Assignment:
Using the text on Max Havelaar and labor conditions, answer these short questions:
(a) In what year did Multatuli write Max Havelaar?
(b) Which Indonesian writer applauds it as "the book that killed colonialism"?
(c) According to the text, on what is the wealth of modern western societies dependent?

Provided text:
Multatuli wrote a book called Max Havelaar in 1860, which revealed the poor working conditions in the Dutch East Indies in the nineteenth century to the Dutch public. This sparked public uproar in Holland and a successful campaign against these conditions including the Dutch Ethical policy, which is said to have led to the end of Dutch Colonialism (Toer, 1999). In fact, the Indonesian writer Pramoedya Ananta Toer applauds it as ‘the book that killed colonialism’. It is unfathomable to imagine that if a book got released tomorrow on Apple’s poor labour condition, it could end Apple’s commercial success. While the Dutch public was genuinely oblivious to the poor labour conditions in the Dutch East Indies, more often now, journalistic reports on labour conditions merely confirm our implicit understanding of how the world operates; we would be more surprised to hear that Apple treats and pays their workers fairly. This is because the knowledge that the wealth of modern western societies is dependent on cheap mass production merely confirms our implicit understanding of how the world operates. The pertinent question of how do we change these oppressive structures? is neglected whilst information outlets continue to report incidents of exploitative labour conditions, feeding the circulation of information for daily consumption.

Data listing:
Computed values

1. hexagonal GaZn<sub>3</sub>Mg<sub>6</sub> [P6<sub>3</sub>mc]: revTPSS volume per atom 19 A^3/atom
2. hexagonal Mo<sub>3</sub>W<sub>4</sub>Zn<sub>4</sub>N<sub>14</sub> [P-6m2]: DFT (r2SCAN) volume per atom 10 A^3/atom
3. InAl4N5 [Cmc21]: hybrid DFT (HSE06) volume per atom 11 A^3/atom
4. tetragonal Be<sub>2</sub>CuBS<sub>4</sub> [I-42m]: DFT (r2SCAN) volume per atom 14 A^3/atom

---

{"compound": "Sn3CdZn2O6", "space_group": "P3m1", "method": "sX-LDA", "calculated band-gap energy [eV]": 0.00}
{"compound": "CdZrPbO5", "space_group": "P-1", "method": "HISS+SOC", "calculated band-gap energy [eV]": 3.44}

* * *

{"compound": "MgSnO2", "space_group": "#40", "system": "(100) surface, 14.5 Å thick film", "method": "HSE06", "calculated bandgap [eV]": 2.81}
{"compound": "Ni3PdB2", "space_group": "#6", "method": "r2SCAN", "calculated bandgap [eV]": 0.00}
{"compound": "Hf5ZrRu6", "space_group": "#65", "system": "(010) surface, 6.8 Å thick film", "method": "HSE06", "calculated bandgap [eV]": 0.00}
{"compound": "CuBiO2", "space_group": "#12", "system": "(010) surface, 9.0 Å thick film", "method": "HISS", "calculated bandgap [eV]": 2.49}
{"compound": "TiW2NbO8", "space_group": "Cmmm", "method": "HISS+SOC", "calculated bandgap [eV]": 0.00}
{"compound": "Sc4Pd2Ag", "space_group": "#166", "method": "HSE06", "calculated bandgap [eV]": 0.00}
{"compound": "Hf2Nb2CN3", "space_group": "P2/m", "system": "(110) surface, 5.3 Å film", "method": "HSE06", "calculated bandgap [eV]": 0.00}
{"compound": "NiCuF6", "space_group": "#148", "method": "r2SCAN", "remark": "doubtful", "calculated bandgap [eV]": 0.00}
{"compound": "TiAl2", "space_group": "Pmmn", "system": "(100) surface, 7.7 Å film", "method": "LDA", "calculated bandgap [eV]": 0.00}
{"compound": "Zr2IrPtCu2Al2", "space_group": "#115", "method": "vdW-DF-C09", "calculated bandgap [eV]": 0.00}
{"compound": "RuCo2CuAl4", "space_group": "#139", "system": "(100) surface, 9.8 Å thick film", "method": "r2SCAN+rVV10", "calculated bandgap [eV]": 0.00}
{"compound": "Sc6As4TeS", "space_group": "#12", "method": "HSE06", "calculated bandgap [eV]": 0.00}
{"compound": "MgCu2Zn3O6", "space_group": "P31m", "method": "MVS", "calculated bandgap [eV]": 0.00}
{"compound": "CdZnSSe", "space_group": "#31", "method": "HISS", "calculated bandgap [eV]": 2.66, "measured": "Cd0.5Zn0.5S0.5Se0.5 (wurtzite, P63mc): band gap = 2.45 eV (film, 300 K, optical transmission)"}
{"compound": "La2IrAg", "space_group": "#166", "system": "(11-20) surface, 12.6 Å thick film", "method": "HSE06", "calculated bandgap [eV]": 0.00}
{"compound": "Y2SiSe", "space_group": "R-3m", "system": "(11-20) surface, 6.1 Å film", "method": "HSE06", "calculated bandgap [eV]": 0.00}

Answer box:
(a) 1860
(b) Pramoedya Ananta Toer
(c) Cheap mass production